To make these ideas more concrete, allow me to reference an example from the Structure and Interpretation of Computer Programs book in terms of abstraction barriers.

Example: Arithmetic Operations for Rational Numbers

Let’s say we wanted to create a program to perform arithmetic with rational numbers. The ADT would be a rational number, and the programs that use the ADT would be the functions to add, subtract, multiply, and delete rational numbers.

A good first step then is to think about how we might represent a rational number with primitives. There are two parts to a rational number — a numerator and a denominator, and so our primitive would need to be able to express these two parts as one entity. For the sake of simplicity, we can use an array of two values, and our constructor function would be:

function makeRational(numerator, denominator) {
  return [numerator, denominator]; // the primitive is this array
}

Doing arithmetic with rational numbers entails selecting just one part of a rational number as the formulas for these operations require us to pick apart the operands and combine them in different ways:

We therefore need a way to retrieve just one value in the array — the first element to get the numerator, and the second element to get the denominator. Again, we wouldn’t want the functions that perform the arithmetic to know about how we implement our rational number, so we create selectors to do this job:

function numer(rationalNumber) {
  return rationalNumber[0];
}

function denom(rationalNumber) {
  return rationalNumber[1];
}

With our selectors and constructors in place, we can start creating our arithmetic operations to work with our ADT. It’s a matter of creating a rational number with our constructor, and using our selectors to pick out numerators and denominators so we can combine them according to the formulas in Figure 2.

function addRationals(rat1, rat2) {
    return makeRational(
      numer(rat1) * denom(rat2) + numer(rat2) * denom(rat1), 
      denom(rat1) * denom(rat2));
}

function subtractRationals(rat1, rat2) {
    return makeRational(
      numer(rat1) * denom(rat2) - numer(rat2) * denom(rat1),
      denom(rat1) * denom(rat2));
}

function multiplyRationals(rat1, rat2) {
    return makeRational(numer(rat1) * numer(rat2), denom(rat1) * denom(rat2));
}

function divideRationals(rat1, rat2) {
    return makeRational(numer(rat1) * denom(rat2), denom(rat1) * numer(rat2));
}

Before using our program, it can also be helpful to create a function to display our ADT how we expect them. We don’t think of rationals as two comma-separated numbers with square brackets on each end. We think of rationals as a numerator, followed by a forward slash, and then a denominator.
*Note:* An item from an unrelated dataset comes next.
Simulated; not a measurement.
{"formula": "Sc2ZrP3", "space_group": "Pnma", "property": "Bader charges", "method": {"name": "r²SCAN, with Bader's analysis of the density", "program": "our DFT code", "known_error": "In our tests on over 100 crystals, our DFT code's and VASP's mean charges of an element differed by 0.01 e in the median, and by about 0.3 e at most, in perchlorates, where our DFT code's match a calculation with all the electrons."}, "notes": ["A Bader charge is not an oxidation state: in a salt it's usually smaller, and in an alloy it also counts how the atoms share the space.", "Our own script averages the atoms' charges, and gives any maximum of the density on a bond between two like atoms of a non-metal or metalloid to those atoms.", "Electrons between the atoms, as in an electride, count as an atom's unless the density has a maximum there."], "values": {"mean_charges_e": {"Sc": 1.68, "Zr": 1.83, "P": -1.73}, "mean_basin_volumes_Å3": {"Sc": 10.5, "Zr": 13.5, "P": 25.8}}, "structure": {"cell": {"a": 7.495, "b": 5.301, "c": 11.248}, "sites": [["Sc", "4c", 0.1245, 0.25, 0.083], ["Sc", "4c", 0.1243, 0.25, 0.7507], ["Zr", "4c", 0.1251, 0.25, 0.4157], ["P", "4c", 0.3745, 0.25, 0.9166], ["P", "4c", 0.3749, 0.25, 0.2497], ["P", "4c", 0.3745, 0.25, 0.5835]], "relaxed_in": "r²SCAN", "starting_structure": "a calculated one from the Alexandria database"}, "ground_state": {"method": "r²SCAN", "program": "our DFT code", "energy_above_hull_meV_per_atom": 0, "magnetic_order": "none"}, "run_times": {"this_property": ["Our DFT code, r²SCAN single point with Bader charges (24 atoms, 210 k-points): 23 s on 16 vCPUs (AMD EPYC)."]}}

function displayRational(rational) {
  console.log(numer(rational) + " / " + denom(rational));
}

And that’s it! We can start using our ADT and perform operations on them. Here’s an example:

const oneHalf = makeRational(1, 2);
const oneThird = makeRational(1, 3);
const oneSeventh = makeRational(1, 7);

// adding 1 / 2 and 1 / 3
displayRational(addRationals(oneHalf, oneThird)); // "5 / 6"

// subtracting 1 / 2 from 1 / 7
displayRational(subtractRationals(oneHalf, oneSeventh)); // "5 / 14"
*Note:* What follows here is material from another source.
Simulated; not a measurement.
{"formula": "Y3Si2O6Cl5", "space_group": "C2/m", "property": "spin–orbit splittings at the band edges", "method": {"name": "r²SCAN with spin–orbit coupling", "program": "dft", "known_error": "In our tests on 11 semiconductors with no atom heavier than tellurium, r²SCAN's split-off energies were typically 5% under the measured ones (in Carrier and Wei, arXiv:cond-mat/0403409), while its gaps are usually too narrow, and its spin splittings have had only one test against measurement (Sakano et al., arXiv:1205.3005)."}, "notes": ["The bands, and so the gap, were made self-consistent with spin–orbit coupling, with no atom moved.", "The crystal has an inversion, which with time reversal keeps every level twofold, so no band's spins are split.", "Coordinates of k are in the reciprocal axes of the conventional cell.", "The remaining notes are on the crystal's structure and ground state.", "The gap in r²SCAN is typically 20 to 30% too narrow, by our tests."], "structure": {"cell": {"a": 10.576, "b": 10.384, "c": 11.619, "beta": 103.26}, "sites": [["Y", "4e", 0.25, 0.25, 0], ["Y", "8j", 0.1671, 0.2487, 0.67], ["Si", "8j", 0.0364, 0.1452, 0.1444], ["O", "4g", 0, 0.1399, 0], ["O", "4i", 0.0483, 0, 0.1956], ["O", "8j", 0.0874, 0.2194, 0.8284], ["O", "8j", 0.1744, 0.2183, 0.1716], ["Cl", "4i", 0.2218, 0, 0.6656], ["Cl", "4i", 0.3131, 0, 0.003], ["Cl", "4i", 0.3773, 0, 0.3578], ["Cl", "8j", 0.1055, 0.2201, 0.4205]], "relaxed_in": "r²SCAN", "starting_structure": "a measured one from the Crystallography Open Database"}, "values": {"r²SCAN_gap_without_the_coupling_eV": 5.15, "r²SCAN_gap_with_the_coupling_eV": 5.14, "valence_top_at": "Γ", "conduction_bottom_at": "zone-boundary point k = (1, 0, −0.5)", "valence_spin_splitting_meV": 0, "valence_spin_splitting_coefficient_α_eV_Å": 0, "conduction_spin_splitting_meV": 0, "conduction_spin_splitting_coefficient_α_eV_Å": 0}, "ground_state": {"method": "r²SCAN", "program": "dft", "energy_above_hull_meV_per_atom": 2, "magnetic_order": "none"}, "notes_on_the_results": {"notes": ["Without the coupling, neither edge is a threefold level that lies clear of the other bands, so no split-off energy is given."]}, "run_times": {"this_property": ["r²SCAN+SOC single point with band energies (32 atoms, 18 k-points, with a search for the band edges over many further k-points): 46 s on 16 vCPUs (AMD EPYC)."]}}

Why Bother Using Data Abstraction and ADTs

You might be wondering why we went through all that trouble just to add and subtract values from two arrays. The answer is simple: to make your code more maintainable and easy to change.

My favorite way to explain how this works is to bring up abstraction in cars, the classic example for explaining abstraction.
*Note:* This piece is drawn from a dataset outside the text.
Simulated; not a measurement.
{"formula": "Rh2VGe", "space_group": "Cmcm", "property": "plasma frequency and Fermi velocity", "method": {"name": "r²SCAN", "program": "The DFT code and BoltzTraP2 26.3.1", "known_error": "In our tests on 28 metals, its plasma frequencies missed the measured ones by 13% in the median and were mostly too high, most of all in the magnets Fe and FeSn, at 1.7 and 2.6 times the measured."}, "notes": ["BoltzTraP2 interpolated the bands from 405 irreducible k-points. The sums over the Fermi surface are at 300 K, without spin–orbit coupling. The plasma frequency is Drude's, unscreened. All electrons are taken to have one mean free path λ, which isn't calculated. Correlations that make electrons heavier are left out.", "These are the figures of the magnetic order that is given, and can change much with that order.", "The remaining notes are on the crystal's structure and ground state.", "r²SCAN can give a metal moments that are too large, or that the real one lacks, and can choose the wrong order."], "values": {"plasma_frequency_eV": 2.58, "rms_fermi_velocity_1e5_m_per_s": 2.38, "resistivity_times_mean_free_path_1e-16_ohm_m2": 20.7, "lowest_plasma_frequency_eV": 1.88, "highest_plasma_frequency_eV": 3.58, "resistivity_times_mean_free_path_along_best_axis_1e-16_ohm_m2": 11.9, "resistivity_times_mean_free_path_along_worst_axis_1e-16_ohm_m2": 37.8}, "structure": {"cell": {"a": 2.87, "b": 10.916, "c": 7.164}, "sites": [["Rh", "8f", 0, 0.1236, 0.0475], ["V", "4c", 0, 0.473, 0.25], ["Ge", "4c", 0, 0.7584, 0.25]], "relaxed_in": "r²SCAN", "starting_structure": "a calculated one from the Alexandria database"}, "ground_state": {"method": "r²SCAN", "program": "dft", "energy_above_hull_meV_per_atom": 31, "magnetic_order": "antiferromagnetic"}, "notes_on_the_results": {"notes": ["The plasma frequency is 3.58 eV along a, 1.90 along b and 1.88 along c, with a root mean square of 2.58. On their own k-mesh, these sums have 0.63 states per eV and atom at the Fermi level.", "The resistivity times λ is 11.9 × 10⁻¹⁶ Ω m² along a, 28.8 along c and 37.8 along b, with a harmonic mean of 20.7.", "The remaining notes are on the crystal's structure and ground state.", "The crystal lies 31 meV per atom above another structure of this formula, one built by analogy in space group I4/mmm."]}, "run_times": {"this_property": ["r²SCAN single point with band energies, 5 runs (16 atoms, 450 k-points, spin-polarised): from 63 s (bands at 72 k-points) to 2.0 min (bands at 320 k-points) on 16 vCPUs (Intel Xeon), summing to 7.8 min.", "BoltzTraP2, band interpolation and Boltzmann transport, 3 runs (16 atoms, 20 bands): from 4 s (72 irreducible k-points) to 5 s (405 irreducible k-points) on 4 vCPUs (Intel Xeon), summing to 13 s.", "Together these used 2.1 vCPU-hours."]}}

A more generic definition of abstraction is the process of reducing complexity by hiding irrelevant details and only showing users the necessary information in order for them to use something. It’s easy to see how this translates to cars. As a driver, the only things you have to know how to use to start driving are the steering wheel, pedals, and the gear selector. This is because everything else about a car is abstracted away from you to make it easier for you to start driving. You don’t have to worry about what kind of engine your car has and how it works, or how gas makes your car move.

But what happens when these aren’t abstracted away from you? Suddenly, you have to know how your engine or transmission works in order to start using your car. You become dependent on the specific way your car’s manufacturer implemented some feature. This might not seem like a big deal since you can always get used to it — that is until you need to drive a new car. Another reason why abstraction in cars is so convenient is because regardless of the car manufacturer and model, every car can be driven the same, save for a few minor differences. You can buy a new car tomorrow and it wouldn’t take long for you to adjust even if the car’s inner workings were drastically different from your old car.

Tying Everything Together

Going back to our rational number ADT example, we can mimic what swapping inner workings for another implementation would be like. We can try implementing our rational number using an object in JavaScript.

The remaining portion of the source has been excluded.